The chemistry of carboxylic acid derivatives is dominated by the nucleophilic acyl substitution reaction. Mechanistically, these substitutions take place by addition of a nucleophile to the polar carbonyl group of the acid derivative to give a tetrahedral intermediate, followed by expulsion of a leaving group.

The reactivity of an acid derivative toward substitution depends both on the steric environment near the carbonyl group and on the electronic nature of the substituent, Y. The reactivity order is acid halide > acid anhydride > thioester > ester > amide.

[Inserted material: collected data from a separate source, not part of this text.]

First-principles data

Compound, Space group, Case, Functional, Remark, Result, lab value
FeSi, Pm-3m, -, MACE-MPA-0 (machine-learned potential), -, volume 10 Å³ per atom, -
ZnSnSe3, R-3, -, DFT (PBEsol), doubtful: the gap is so narrow that the bands may be inverted, electron effective mass 0.06 electron masses, -
YbPdAs, "P-62m, hexagonal", -, MACE-MPA-0 (machine-learned potential), -, volume 19 Å³ per atom, -
Mn2CoPd6, "Fmmm, orthorhombic", -, DFT (PBEsol), -, magnetic moment 1.2 μB per atom, -
Ce2IrGe, P21/m, on the lattice of La2IrGe, DFT (PBEsol), -, theoretical band gap 0.0 eV, -
magnesium bromide, "I-42d, tetragonal", -, HSE06 hybrid DFT, -, theoretical smallest direct gap 5.556 eV, MgBr2 (P-3m1): band gap 8.2 eV
ruthenium monoboride, "P-6m2, hexagonal", under uniaxial strain of -0.8% in the [11-20] direction, AM05, -, density of states within about 0.2 eV of the Fermi level 0.276 states/eV per atom; mean Fermi velocity 6.595 10⁵ m/s, -
neptunium monophosphide, "Fm-3m, cubic", -, SevenNet-0 (machine-learned potential), -, shear modulus (Hill average) 37.80 GPa; Young's modulus (Hill average) 96.37 GPa; elastic constant C11 170.5 GPa; elastic constant C12 21.77 GPa; elastic constant C44 23.16 GPa; Poisson's ratio (Hill average) 0.275, -
calcium orthostannate, "Pbam, orthorhombic", "(100) biaxial strain, ε = +1%", PET-MAD-S 1.6 (machine-learned potential), -, "energy relative to the unstrained cell 1.988 meV/atom; mean in-plane stress, positive in tension 2.444 GPa", -
AgAlSe2O8, "C2/m, monoclinic", at 2 gigapascals, HSE06 hybrid DFT, -, longest distance from Ag to its first shell of neighbours 2.468 Å; change in volume -7.311 %, -
Cs2CuIrCl6, Fm-3m, -, DFT (PBEsol), -, formation energy -1.1 eV per atom, -
Y4ScP5, I4/m, -, DFT-LDA, -, density of states within about 0.2 eV of the Fermi level 0.121 states/eV per atom, -
Li8SnGeO8, "Amm2, orthorhombic", -, GW (G0W0 from r2SCAN), -, theoretical band gap 6.1 eV, -
Y3ScGeBiS2, "Pm, monoclinic", -, DFT-LDA, doubtful: it includes the strain energy of another functional's geometry, formation energy -1.5 eV per atom, -
ZrCo5, "P6/mmm, hexagonal", -, LDA (VWN), -, density of states within about 0.2 eV of the Fermi level 1.841 states/eV per atom; spin polarisation near the Fermi level -44.62 %; largest spin moment on one atom 1.208 μB, -
Ba2HgSe2F2, "P-4m2, tetragonal", -, WC, -, formation energy -2.3 eV per atom, -
TaMoS2Se2, -, "atomically thin sheet, uniaxial strain εxx = +2%, x ∥ shortest lattice vector", r2SCAN+rVV10, doubtful, work function 6.0 eV, -
Pb3STe2, "Immm, orthorhombic", "(010) biaxial strain, ε = +3%", DFT (PBEsol), -, volume 33 Å³ per atom, -
Sr2RhCdN, "P4/mmm, tetragonal", under uniaxial strain of +2% in the [001] direction, r2SCAN meta-GGA, -, "density of states within about 0.2 eV of the Fermi level 0.385 states/eV per atom; energy relative to the unstrained cell 5.972 meV/atom; uniaxial stress, positive in tension 4.182 GPa", -
KBa2O6I, Fm-3m, -, HSE06 hybrid DFT, -, theoretical smallest direct gap 5.085 eV, -
NbWMoSe6, "P3m1, trigonal", -, rVV10, -, formation energy -0.6 eV per atom, -
InGa3PSb3, "Amm2, orthorhombic", "(100) biaxial strain, ε = +3%", rSCAN, -, reflectance at 589 nm 40.42 %; refractive index at 589 nm 4.009; extinction coefficient at 589 nm 1.352; refractive index at 193 nm 0.888; extinction coefficient at 193 nm 2.299, -
GdY2Ag3In3, "Amm2, orthorhombic", "(001) biaxial strain, ε = +1%", DFT (PBEsol), -, lattice constant a 4.049 Å; lattice constant b 13.40 Å; lattice constant c 7.591 Å; density 8.092 g/cm³; mean distance to the nearest neighbour 2.919 Å; shortest distance from In to its first shell of neighbours 2.810 Å, -
Co4PtPd2Ni3, "P4mm, tetragonal", -, AM05, -, magnetic moment 1.0 μB per atom, -
Ca4Ni4Si3Ge, "R3, rhombohedral", lattice parameters set to Ca4Pt4Si3Ge values, DFT-LDA, -, density of states within about 0.4 eV of the Fermi level 0.418 states/eV per atom, -
carbon tetrachloride, "I-42m, tetragonal", -, evGW@r2SCAN, -, theoretical smallest direct gap 9.493 eV; median energy of the optical transitions 16.55 eV, -
Co4ZnGaN2, "P-6m2, hexagonal", -, DFT (PBEsol), -, volume 10 Å³ per atom, -
Nb3ZrSi2Sn2, "P-6m2, hexagonal", -, PET-OMat-S (machine-learned potential), -, lowest optical phonon at the zone centre (negative if imaginary) 50.29 cm⁻¹, -
PbSi6CGe6, "Cm, monoclinic", -, PET-OMAD-S (machine-learned potential), -, shear modulus (Hill average) 41.56 GPa; Young's modulus (Hill average) 105.6 GPa; Poisson's ratio (Hill average) 0.270; longitudinal speed of sound in a polycrystal 5.222 km/s; transverse speed of sound in a polycrystal 2.930 km/s; elastic Debye temperature 356.6 K, -
V2CrP6, P6/mmm, -, r2SCAN+SOC, -, density of states within about 0.2 eV of the Fermi level 0.904 states/eV per atom, -
perfluoronaphthalene (C10F8), -, -, rev-vdW-DF2, -, hole mass (harmonic mean over directions) 6.577 m_e, -
IrCu2Ni, "I4/mmm, tetragonal", -, DFT (PBEsol), -, magnetic moment 0.2 μB per atom, -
DFT results

Formula & Method & Remark & Result \\
\hline
monolayer TiS$_{3}$/Pt(111) interface & r2SCAN+rVV10 with HSE06 band edges & this method failed a lab check: a barrier's change between two contacts, against spectra & barrier height Φ$_{Bn}$ 0.211 eV; barrier height Φ$_{Bp}$ 0.904 eV \\
C2/m Ta2Te3(20-1) on R-3m Sb2Te2Se(0001) & r2SCAN+rVV10 & this method failed a lab check: work of separation & work per unit area to separate the interface into two free surfaces 0.25 J/m² \\
Tl(0001) on SnO(001) & r2SCAN+rVV10 & this method failed a lab check: a work of adhesion's change between two substrates & reversible work per unit area to separate the interface into two free surfaces 0.43 J/m²; work of adhesion W$_{ad}$ (at most 2γ_metal) 0.43 J/m²; wetting angle θ 95 degrees \\
Pt$_{2}$Si(101) [I4/mmm]/ZrSe$_{3}$(001) [P2$_{1}$/m] interface & r2SCAN+rVV10 & this method failed a lab check: work of separation & work per unit area to separate the interface into two free surfaces 0.94 J/m² \\
a-ZrO$_{2}$ with a crystalline Ir$_{3}$Nb metal gate, with 4.5 O/nm² at the interface & r²SCAN & a learned potential made the glass; this method failed its lab check & gate electrode EWF 4.793 eV \\
Cr$_{2}$AlC(0001) [P6$_{3}$/mmc]/Cu$_{2}$CdGeTe$_{4}$(110) [I$\bar{4}$2m] interface & r2SCAN+rVV10 & - & minimum distance across the interface d$_{min}$ 2.47 Å; interfacial dipole energy -0.04 eV \\
Bi$_{2}$Se$_{3}$(0001) [R$\bar{3}$m]/Si(111) [Fd$\bar{3}$m] interface & r2SCAN+rVV10 & - & minimum distance across the interface d$_{min}$ 2.31 Å \\
a-Al$_{2}$O$_{3}$ with a largely disordered AlIr metal gate, with 4.5 O/nm² at the interface & r2SCAN with HSE06 band edges & a learned potential made the glass; doubtful & barrier height Φ$_{Bp}$ 3.771 eV \\
ZnGeAs$_{2}$(110) [I$\bar{4}$2d] covered by AlGaAs$_{2}$(112) [P$\bar{4}$m2] [zincblende (110)], coincidence cell 2 & r2SCAN+rVV10 with dielectric-dependent hybrid r2SCAN band edges & not checked against measurements & barrier height for holes going from the film to the substrate -0.42 eV; barrier height for electrons going from the substrate to the film 0.46 eV \\
ZrAl$_{3}$(001) [I4/mmm]/ScSi(001) [Cmcm] interface & r2SCAN+rVV10 & - & work per unit area to separate the interface into two free surfaces 2.30 J/m²; minimum distance across the interface d$_{min}$ 2.60 Å; Φ(film) − Φ(substrate) 0.52 eV \\
TiAl$_{3}$(112) [I4/mmm]/NiSi$_{2}$(110) [Fm$\bar{3}$m] interface & r2SCAN+rVV10 & - & work per unit area to separate the interface into two free surfaces 2.72 J/m²; minimum distance across the interface d$_{min}$ 2.46 Å; Φ(film) − Φ(substrate) -0.48 eV \\
La$_{2}$SiO$_{5}$(10$\bar{1}$) [P2$_{1}$/c] covered by Sc$_{2}$Te$_{3}$(001) [Fddd] & r2SCAN+rVV10 with HSE06 band edges & - & barrier height for holes going from the film to the substrate 3.56 eV; barrier height for electrons going from the substrate to the film -2.35 eV \\
TiC/GaN(10$\bar{1}$0) Schottky contact & r²SCAN & - & interfacial energy per unit area (γ$_{int}$) 0.49 J/m² \\
CdSnAs$_{2}$(100) [I$\bar{4}$2d] covered by CdSe(100) [F$\bar{4}$3m], coincidence cell 3 & r2SCAN+rVV10 & not checked against measurements & barrier height for holes going from the film to the substrate -1.07 eV; barrier height for electrons going from the substrate to the film -0.15 eV \\
InSe on WSe2 & r2SCAN+rVV10 with HSE06 band edges & this method failed a lab check: barrier for holes & barrier height for holes going from the bottom layer to the top layer 1.190 eV \\
NiAl(110) on Sc$_{2}$O$_{3}$(110) & r2SCAN+rVV10 & this method failed a lab check: a work of adhesion's change between two substrates & reversible work per unit area to separate the interface into two free surfaces 1.11 J/m²; work of adhesion W$_{ad}$ (at most 2γ_metal) 1.11 J/m²; wetting angle θ 117 degrees \\
ZnSnP$_{2}$(100) [I$\bar{4}$2d]/CdSnP$_{2}$(100) [I$\bar{4}$2d] interface, coincidence cell 2 & r2SCAN+rVV10 & - & closest atomic contact across the interface 2.42 Å \\
Pm-3m MgAu(100) on C2/m MgMoO4(110) & r2SCAN+rVV10 & this method failed a lab check: work of separation & work per unit area to separate the interface into two free surfaces 1.19 J/m² \\
Ga$_{0.1875}$In$_{0.8125}$As/GaSb$_{0.6875}$As$_{0.3125}$ interface grown on In$_{0.6875}$Ga$_{0.3125}$As(001) & HSE06 with spin–orbit coupling & - & barrier height for electrons going from the first layer to the second layer 0.649 eV; barrier height for holes going from the first layer to the second layer -0.443 eV; calculated bandgap of the first layer 0.409 eV; calculated bandgap of the second layer 0.615 eV \\
ErAu$_{2}$/diamond(001) Schottky contact & r2SCAN with HSE06 band edges & this method failed its lab check; 4f levels left out & barrier height Φ$_{Bn}$ 4.76 eV; barrier height Φ$_{Bp}$ 0.54 eV \\
monolayer ZrS$_{2}$/RhTe$_{2}$ interface & r2SCAN+rVV10 & - & work of separation without relaxation 0.282 J/m²; vertical distance between the monolayer and the surface 3.28 Å; contact work function 5.169 eV; ΔE$_{vac}$ on adding the sheet 0.186 eV \\
monolayer MoSe$_{2}$–a-Si$_{0.8}$Al$_{0.2}$O$_{1.9}$ interface & r2SCAN with hybrid band edges & a learned potential made the glass; this method failed its lab check & barrier height for electrons going from the semiconductor to the insulator 2.297 eV; barrier height for holes going from the semiconductor to the insulator 4.881 eV \\
3C-SiC–a-Al$_{2}$Zr$_{2}$O$_{7}$ interface & r²SCAN & a learned potential made the glass; this method failed its lab check & density of the dielectric 4.207 g/cm^3; ion-clamped dielectric constant of the insulator 3.596 \\
Pt5Ga3 on CdZnTe2(110) & r2SCAN with HSE06 band edges & this method failed its lab check & barrier height Φ$_{Bn}$ 0.57 eV; barrier height Φ$_{Bp}$ 0.90 eV \\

The most common reactions of carboxylic acid derivatives are substitution by water to yield an acid (hydrolysis), by an alcohol to yield an ester (alcoholysis), by an amine to yield an amide (aminolysis), by hydride ion to yield an alcohol (reduction), and by an organomagnesium halide to yield an alcohol (Grignard reaction).

Step-growth polymers, such as polyamides and polyesters, are prepared by reactions between difunctional molecules. Polyamides (nylons) are formed by reaction between a diacid and a diamine; polyesters are formed from a diacid and a diol.

IR spectroscopy is a valuable tool for the structural analysis of acid derivatives. Acid chlorides, anhydrides, esters, and amides all show characteristic IR absorptions that can be used to identify these functional groups.